What I did with Blacky, is a combination of things. So pick and choose!
First of all, Blacky knows that when I start counting out loud, he should try to keep up that specific behavior longer. I taught him the counting when we taught him not to touch food if there wasn't a click first. First you accept when he only turns his head away one second, but then you start asking for a longer no-touching, which you can communicate very easily to your horse by starting to count out loud. The first x time you reward right after one, then when that goes well, you only reward when you've come to two etc.
When you start asking more seconds, sometimes your horse won't keep up the behavior (dive back to the food, get down from rearing, get up from the bow etc.), then you just ask the behavior again and start counting from one again. Very soon they learn that it's easier to hold that exercise than to start-stop-start all the time.
However, if he isn't physically able to hold the exercise longer, he will have no choice but to stop all the time after x seconds, so it's something you ('re forced to
) build up slowly!
So with Blacky's rear, I asked him to rear and then started counting and when he went down again I asked him to go up again, counted two seconds and rewarded. He can now do 4 to 5 seconds on a good day,
and I don't need him to stand much longer so we don't really train that for now.
Another thing, just like Romy experienced, is that a reeeeaaaaly slow rear strengthens your horse a dozen times as much as a quick tossing back the head and lifting the forelegs along. That's what Blacky did in the past, and it was quite ugly.
As I wanted him to do a collected pesade and not a hollow-backed rear, I started giving him lots of preparational signals with my body before I actually asked for the rear to go up. So indeed bending my knees , pointing to his hindlegs in order to tell him to bring them under his body, sagging further through my knees in order to tell the same to his hindlegs, and only then (after ten to twenty seconds of preparing like this) when Blacky looked really ready and collected in his hindquarters, I would lift my hand and ask for the pesade - and reward immediately for the slightest upwards lift! So no need to go all the way up for now, as the collection comes from a good start and that actually is the most tough part for the horse. When you click for collection like this, it's also an opening to the levade, which is only possible if your horse really has learned to be extremely conscious of his movements while lifting off, and strong enough to do the initial lift out of his pelvis, very collected.

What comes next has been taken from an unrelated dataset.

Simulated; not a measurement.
{"material": "amorphous Sr₀.₆Ca₀.₄O₁ on GaN", "family": "amorphous insulators on GaN and silicon carbide", "design": {"channel": "GaN", "host": "Sr", "guest": "Ca", "share": 0.4, "nitrogen": 0}, "what": "one cell of amorphous Sr₀.₆Ca₀.₄O₁", "formula": "Ca21Sr31O52", "method": "Quenched from the melt with the learned potential PET-MAD, which also gave the vibrations, and relaxed with its cell in r²SCAN (our DFT code). The gap with vibrations is from one snapshot, so its difference from the gap at rest is noisy. A gap is at Γ. It passes over one filled level for every 20 anions, and up to as many empty ones that are spread over fewer than ten atoms. The optical permittivity is from r²SCAN in VASP.", "check_against_measurements": {"summary": "Barriers for holes were compared with 18 photoemission values from three groups, mostly of simple oxides on GaN. A change of insulator within one group's values was 0.63 eV off, against 1.03 eV for predicting no change, but among the metal oxides alone it was hardly better than predicting no change. Barriers for electrons failed the same check (1.6 eV off, no better than no change), and oxynitrides, the interface's own dipole and the other properties are unchecked.", "properties": {"barrier for holes": {"bar": "missed, with an error in a change of 0.63 eV, where 0.5 was allowed and predicting no change gives 1.03", "least_change_taken_as_resolved": "0.65 eV"}}, "failed": {"barrier for electrons": "an error in a change of 1.63 eV, against a bar of 0.50 and 1.60 for predicting no change"}}, "known_limit": "Against 12 measured cases on GaN and SiC, ten of this method's conduction edges were within about 0.8 eV, as often high as low. MgO's was about 3 eV too low, and that of an oxide of Al and Ti 1.5 eV too high. So a change in the barrier for electrons between insulators was no better than predicting none.", "caveats": ["By our own rule, a cell is partly crystallised if its cations' strongest Bragg peak is over half a perfect crystal's. Glassy ones have 0.15 to 0.4 of it, and some lie between.", "The hybrid's gaps of these glasses can miss those of real films by about 2 eV either way. Silica's is 9.9 eV against a measured 8.9 (Afanas'ev and Stesmans, 2000), and MgO's barriers on GaN are 2.3 eV for holes and 0.1 for electrons, against a measured 1.2 and 2.8 (Supardan and colleagues, 2019)."], "quench_ps": 14.1, "partly_crystallised": false, "gap_ev": {"r2scan": 2.805, "hse06": 3.744, "dielectric_dependent_pbe0": 4.886, "dielectric_dependent_pbe0_with_vibrations": 4.619}, "cations": {"Ca": {"anions_around": 4.667, "median_bond_angstrom": 2.313}, "Sr": {"anions_around": 5.226, "median_bond_angstrom": 2.518}}, "largest_force_left_ev_angstrom": 0.025, "structure_from_learned_potential": {"lattice_angstrom": [[12.485, 0.0, 0.0], [0.0, 12.485, 0.0], [0.0, 0.0, 12.485]], "sites_fractional": [["Ca", 0.2642, 0.8796, 0.009], ["O", 0.1204, 0.6593, 0.7143], ["O", 0.9668, 0.471, 0.0081], ["Ca", 0.629, 0.9843, 0.007], ["Sr", 0.2601, 0.3435, 0.8523], ["O", 0.1402, 0.0464, 0.403], ["O", 0.4245, 0.8131, 0.0652], ["Sr", 0.2517, 0.3875, 0.1387], ["O", 0.8601, 0.9245, 0.3496], ["O", 0.406, 0.7532, 0.701], ["Sr", 0.4857, 0.7297, 0.8706], ["Sr", 0.1436, 0.1009, 0.2202], ["O", 0.6337, 0.5126, 0.5592], ["O", 0.3107, 0.6139, 0.5133], ["Sr", 0.7345, 0.6531, 0.666], ["Ca", 0.2088, 0.5096, 0.646], ["Sr", 0.3603, 0.6175, 0.0647], ["O", 0.1735, 0.2253, 0.0533], ["Ca", 0.3345, 0.0259, 0.7428], ["Sr", 0.9172, 0.8656, 0.1591], ["O", 0.2205, 0.3007, 0.3076], ["Ca", 0.385, 0.2309, 0.3017], ["Ca", 0.4702, 0.8732, 0.5802], ["O", 0.6208, 0.94, 0.1847], ["O", 0.4913, 0.9628, 0.4177], ["Sr", 0.596, 0.1586, 0.8001], ["O", 0.6518, 0.7902, 0.5485], ["Sr", 0.0995, 0.0735, 0.9378], ["O", 0.9639, 0.2049, 0.8599], ["O", 0.773, 0.0071, 0.5731], ["O", 0.5711, 0.2591, 0.634], ["O", 0.0149, 0.7105, 0.2522], ["Ca", 0.0211, 0.8139, 0.7275], ["Ca", 0.9056, 0.3815, 0.8671], ["O", 0.9569, 0.4332, 0.274], ["Sr", 0.6186, 0.7506, 0.1164], ["O", 0.6842, 0.4522, 0.3075], ["O", 0.3259, 0.5534, 0.2519], ["Sr", 0.6115, 0.3507, 0.4609], ["Ca", 0.2474, 0.757, 0.6166], ["Sr", 0.8883, 0.0676, 0.7189], ["Ca", 0.8499, 0.839, 0.5333], ["Ca", 0.8089, 0.3239, 0.2864], ["Sr", 0.7711, 0.0841, 0.2173], ["Sr", 0.5215, 0.4944, 0.2232], ["O", 0.4199, 0.3372, 0.4428], ["Ca", 0.4426, 0.9162, 0.2223], ["O", 0.438, 0.3203, 0.1535], ["O", 0.829, 0.5105, 0.7684], ["Sr", 0.9885, 0.3062, 0.1205], ["Sr", 0.3715, 0.1452, 0.0496], ["Ca", 0.8769, 0.0965, 0.4429], ["Ca", 0.8127, 0.159, 0.9561], ["O", 0.7209, 0.3081, 0.8794], ["O", 0.9847, 0.1768, 0.5758], ["Sr", 0.6088, 0.0962, 0.5241], ["Sr", 0.113, 0.5769, 0.9111], ["O", 0.8192, 0.727, 0.0528], ["O", 0.0898, 0.4178, 0.7681], ["O", 0.5561, 0.7048, 0.3023], ["O", 0.5686, 0.5714, 0.0528], ["O", 0.7384, 0.0366, 0.8408], ["O", 0.8441, 0.8089, 0.7398], ["O", 0.5103, 0.0146, 0.6894], ["O", 0.1098, 0.928, 0.1196], ["O", 0.643, 0.8232, 0.9143], ["Sr", 0.0118, 0.5739, 0.3913], ["Sr", 0.0589, 0.8752, 0.3757], ["O", 0.2011, 0.7131, 0.0157], ["Sr", 0.669, 0.902, 0.7217], ["Sr", 0.6985, 0.6119, 0.4147], ["Sr", 0.7238, 0.5926, 0.9301], ["O", 0.8725, 0.6432, 0.5102], ["Sr", 0.6159, 0.3152, 0.0473], ["Sr", 0.9727, 0.5375, 0.649], ["O", 0.5942, 0.5945, 0.7897], ["O", 0.7889, 0.2543, 0.1159], ["O", 0.8255, 0.9968, 0.0482], ["O", 0.5533, 0.1445, 0.9869], ["O", 0.95, 0.182, 0.2834], ["O", 0.2936, 0.9299, 0.5835], ["O", 0.0549, 0.9806, 0.7764], ["Ca", 0.308, 0.9798, 0.4044], ["Ca", 0.8176, 0.8616, 0.9192], ["O", 0.7223, 0.1909, 0.3904], ["O", 0.2918, 0.026, 0.9159], ["Sr", 0.9083, 0.5791, 0.1475], ["O", 0.3547, 0.426, 0.7032], ["Ca", 0.28, 0.4508, 0.4055], ["O", 0.3443, 0.0673, 0.2267], ["Ca", 0.3899, 0.281, 0.613], ["Ca", 0.1679, 0.7612, 0.183], ["Sr", 0.064, 0.2792, 0.4132], ["Ca", 0.0743, 0.2503, 0.7112], ["O", 0.2656, 0.4821, 0.9718], ["O", 0.2486, 0.1858, 0.6996], ["O", 0.1135, 0.4513, 0.5054], ["O", 0.03, 0.8615, 0.5574], ["Ca", 0.3787, 0.6894, 0.3599], ["Sr", 0.6525, 0.8736, 0.3685], ["O", 0.2779, 0.8268, 0.314], ["Sr", 0.6563, 0.4138, 0.7318], ["Sr", 0.1266, 0.0318, 0.5933], ["Sr", 0.4649, 0.5758, 0.6367]]}, "structure_after_r2scan": {"lattice_angstrom": [[12.149, 0.025, 0.362], [0.025, 12.466, -0.118], [0.362, -0.118, 12.589]], "sites_fractional": [["Ca", 0.2598, 0.8821, 0.0062], ["O", 0.1196, 0.6647, 0.7343], ["O", 0.9693, 0.4704, 0.0064], ["Ca", 0.5963, 0.9813, 0.0116], ["Sr", 0.1765, 0.2872, 0.8792], ["O", 0.1226, 0.0331, 0.4075], ["O", 0.4298, 0.912, 0.0518], ["Sr", 0.2473, 0.3947, 0.1435], ["O", 0.8696, 0.9116, 0.3497], ["O", 0.3927, 0.7662, 0.703], ["Sr", 0.4586, 0.7724, 0.8756], ["Sr", 0.1385, 0.0969, 0.2266], ["O", 0.6349, 0.5078, 0.557], ["O", 0.3044, 0.6201, 0.5214], ["Sr", 0.7276, 0.6489, 0.6531], ["Ca", 0.2171, 0.5197, 0.6682], ["Sr", 0.4161, 0.5241, 0.9185], ["O", 0.1662, 0.2187, 0.0674], ["Ca", 0.3263, 0.037, 0.7385], ["Sr", 0.9386, 0.8532, 0.1588], ["O", 0.2154, 0.3163, 0.3157], ["Ca", 0.3835, 0.2453, 0.3051], ["Ca", 0.4696, 0.8787, 0.5853], ["O", 0.6335, 0.9334, 0.1834], ["O", 0.4956, 0.9627, 0.4228], ["Sr", 0.592, 0.1557, 0.8077], ["O", 0.6531, 0.7934, 0.549], ["Sr", 0.0641, 0.0502, 0.9551], ["O", 0.9709, 0.2191, 0.9048], ["O", 0.7959, 0.0048, 0.5858], ["O", 0.5724, 0.2547, 0.6395], ["O", 0.0462, 0.6895, 0.2317], ["Ca", 0.0063, 0.8122, 0.7313], ["Ca", 0.9025, 0.3855, 0.8629], ["O", 0.9468, 0.4358, 0.2839], ["Sr", 0.6259, 0.7462, 0.1113], ["O", 0.6667, 0.4415, 0.3021], ["O", 0.31, 0.5672, 0.2668], ["Sr", 0.6053, 0.3446, 0.4629], ["Ca", 0.2331, 0.7673, 0.6191], ["Sr", 0.8817, 0.1096, 0.7264], ["Ca", 0.8603, 0.8357, 0.519], ["Ca", 0.7996, 0.3162, 0.2848], ["Sr", 0.7803, 0.0738, 0.2151], ["Sr", 0.5102, 0.5089, 0.2143], ["O", 0.4099, 0.34, 0.4594], ["Ca", 0.4437, 0.9331, 0.227], ["O", 0.4331, 0.335, 0.1569], ["O", 0.8168, 0.5089, 0.7628], ["Sr", 0.9817, 0.2957, 0.1032], ["Sr", 0.3588, 0.1281, 0.052], ["Ca", 0.8946, 0.088, 0.4376], ["Ca", 0.8034, 0.1567, 0.9649], ["O", 0.7237, 0.2959, 0.8675], ["O", 0.9836, 0.1902, 0.5685], ["Sr", 0.6198, 0.0887, 0.5326], ["Sr", 0.1228, 0.5725, 0.9166], ["O", 0.8238, 0.729, 0.0589], ["O", 0.0756, 0.4224, 0.7656], ["O", 0.5647, 0.6966, 0.3001], ["O", 0.5815, 0.5503, 0.0384], ["O", 0.7365, 0.0315, 0.8518], ["O", 0.8342, 0.7712, 0.7627], ["O", 0.5144, 0.0077, 0.7005], ["O", 0.1189, 0.9269, 0.1176], ["O", 0.641, 0.8203, 0.9263], ["Sr", 0.0275, 0.575, 0.3868], ["Sr", 0.0871, 0.8539, 0.3639], ["O", 0.2862, 0.6958, 0.9911], ["Sr", 0.6823, 0.8986, 0.7267], ["Sr", 0.7061, 0.5966, 0.4037], ["Sr", 0.7282, 0.6261, 0.9066], ["O", 0.8755, 0.6428, 0.4995], ["Sr", 0.614, 0.3226, 0.0517], ["Sr", 0.9725, 0.5547, 0.6555], ["O", 0.5699, 0.6067, 0.7947], ["O", 0.7774, 0.2472, 0.1215], ["O", 0.8733, 0.0026, 0.0466], ["O", 0.5455, 0.1526, 0.9912], ["O", 0.9511, 0.1798, 0.2754], ["O", 0.287, 0.9418, 0.5862], ["O", 0.0138, 0.9803, 0.7814], ["Ca", 0.3085, 0.9919, 0.4129], ["Ca", 0.8198, 0.8773, 0.9259], ["O", 0.7274, 0.1819, 0.395], ["O", 0.2656, 0.0297, 0.9062], ["Sr", 0.9025, 0.5728, 0.1486], ["O", 0.3737, 0.4524, 0.7249], ["Ca", 0.2777, 0.4565, 0.4176], ["O", 0.3431, 0.0817, 0.2479], ["Ca", 0.3931, 0.2981, 0.633], ["Ca", 0.2286, 0.7014, 0.1749], ["Sr", 0.0415, 0.2987, 0.3952], ["Ca", 0.1025, 0.2984, 0.6368], ["O", 0.2485, 0.4407, 0.9613], ["O", 0.2445, 0.1984, 0.6926], ["O", 0.1129, 0.4465, 0.5257], ["O", 0.0474, 0.8355, 0.5561], ["Ca", 0.3839, 0.6953, 0.3712], ["Sr", 0.6553, 0.8643, 0.3634], ["O", 0.2901, 0.8282, 0.3088], ["Sr", 0.6482, 0.414, 0.7345], ["Sr", 0.1074, 0.027, 0.597], ["Sr", 0.4674, 0.5969, 0.6333]]}, "run_times": ["r²SCAN and HSE06 on the channel's crystal in our DFT code (4 atoms): 11 s on 16 vCPUs (Intel Xeon).", "melt, quench and vibrations of the glass with PET-MAD, 6 runs (104 atoms): 2,603 to 2,677 s each on 4 vCPUs (AMD EPYC).", "r²SCAN relaxation of the glass in our DFT code, 6 runs (104 atoms): 153 to 1,244 s each on 16 vCPUs (AMD EPYC, Intel Xeon).", "levels of the glass in our DFT code, once with HSE06 and twice with dielectric-dependent PBE0, 6 runs (104 atoms): 295 to 1,127 s each on 16 vCPUs (AMD EPYC, Intel Xeon).", "melt and quench of the insulator on the channel with PET-MAD, 10 runs (287 atoms): 1,364 to 3,311 s each on 16 vCPUs (AMD EPYC).", "r²SCAN relaxation of the stack in our DFT code, 10 runs (377 atoms): 478 to 1,811 s each on 16 vCPUs (AMD EPYC, Intel Xeon)."]}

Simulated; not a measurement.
{"formula": "Mg3Pt", "space_group": "P6_3/mmc", "property": "surface energy and work function", "of": {"face": "(1 0 -1 0)", "termination": "half a plane of Mg, with Mg2Pt at 1.33 Å beneath it as cut"}, "method": {"name": "r²SCAN on a slab", "program": "dft", "known_error": "In our r²SCAN tests, work functions were 0.2 eV too low on average and up to 0.7 (37 faces of 16 crystals), and five elements' mean surface energies within 21% of measurement; compounds' are untested."}, "notes": ["The surface stress is rough: in our test on one face of a metal, it went from 0.8 to 1.9 N/m with the mesh and the thickness.", "The cut leaves half of one plane on each side, and a face that ends in a whole plane can have very different values.", "The cut breaks 26.3 Mg–Mg (2.94 to 3.01 Å) and 15.8 Mg–Pt (2.65 to 3.01 Å) bonds per nm², for the two new faces together.", "The slab is bare and stoichiometric. A learned potential (PET-OMat) chose its cut and starting positions, from which r²SCAN relaxed it. A reconstruction may have been missed, and no other thickness was tried.", "The values leave out spin–orbit coupling.", "The remaining notes are on the crystal's structure and ground state.", "A real form can lie above another if it is made at high pressure or temperature. DFT can also misrank two forms, as r²SCAN puts rutile above anatase, and hcp Co above bcc."], "caution": "The crystal's structure or ground state is in some doubt; see the notes after the results.", "values": {"surface_energy_J_per_m2": 1.0, "work_function_eV": 3.37, "tensile_surface_stress_averaged_over_directions_N_per_m": 2.1, "outer_atoms_move_out_from_slab_middle_A": {"Mg": -0.09}}, "structure": {"cell": {"a": 4.594, "c": 8.281}, "sites": [["Mg", "2b", 0, 0, 0.25], ["Mg", "4f", "1/3", "2/3", 0.5771], ["Pt", "2c", "1/3", "2/3", 0.25]], "relaxed_in": "r²SCAN", "starting_structure": "a calculated one from the Materials Project", "slab": {"atoms": 24, "thickness_A": 11.9, "surface_cell": {"a": 4.59, "b": 8.28, "gamma": 90.0}}}, "ground_state": {"method": "r²SCAN", "program": "dft", "energy_above_hull_meV_per_atom": 17, "magnetic_order": "none"}, "notes_on_the_results": {"notes": ["The remaining notes are on the crystal's structure and ground state.", "The crystal lies 17 meV per atom above another structure of this formula, one from the Materials Project in space group P6_3cm."]}, "run_times": {"this_property": ["The learned potential PET-OMat, first guess at the structure, which DFT may not use (8 atoms): 8 s on 4 vCPUs (Intel Xeon).", "The learned potential PET-OMat, screening and relaxations of candidate slabs, 3 runs (at most 112 atoms): from 1.7 min (1 face) to 4.8 min (13 faces) on 16 vCPUs (AMD EPYC), summing to 8.4 min.", "r²SCAN relaxation in a fixed cell, 3 runs (cell with vacuum): from 18 s (24 atoms, 40 k-points, 4 steps) to 95 s (24 atoms, 32 k-points, 5 steps) on 16 vCPUs, summing to 2.4 min.", "r²SCAN single point, 4 runs: from 20 s (16 atoms, 672 k-points) to 35 s (32 atoms, 84 k-points, cell with vacuum) on 16 vCPUs (AMD EPYC), summing to 1.8 min.", "r²SCAN single point, 2 runs (8 atoms): 42 s (1,428 k-points) and 1.8 min (1,368 k-points) on 4 vCPUs (AMD EPYC).", "Together these used 3.5 vCPU-hours.", "These runs were for 3 cuts of its faces together."]}}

I think I did that for quite a long time, the big preparation and only a small rear to top it off, in order to really get the rear to be a collected and conscious process, also because I was as much interested in the pesade and the levade!
However, you can't slow your preparation phase up too much, because at some point your horse will stand forwards so much with his hindlegs (collected), that he then really needs to lift off with his frontlegs, because otherwise he 'locks up' his frontlegs because he starts leaning on them too much. Then you get a mountain goat posture which is great in itself, but doesn't lead to a pesade that easily because most of the bodyweight is on the frontlegs then.
Now he really thinks about how to go up and does it way more collected (he has a nice pesade in the Youtube video on Haute Ecole) than before when it was very fast and hollow. And slowing the pesade down also gave us time to do things in that pesade, like the laufcourbette and the real jump courbette. When he still was in the hollow-backed-fling the head up phase, he simply didn't have any control over his hindfeet and wouldn't have been able to do anything more than just keep balance with them.
(And now I come to think of it, let's turn this into a sticky on rearing/pesade/levade!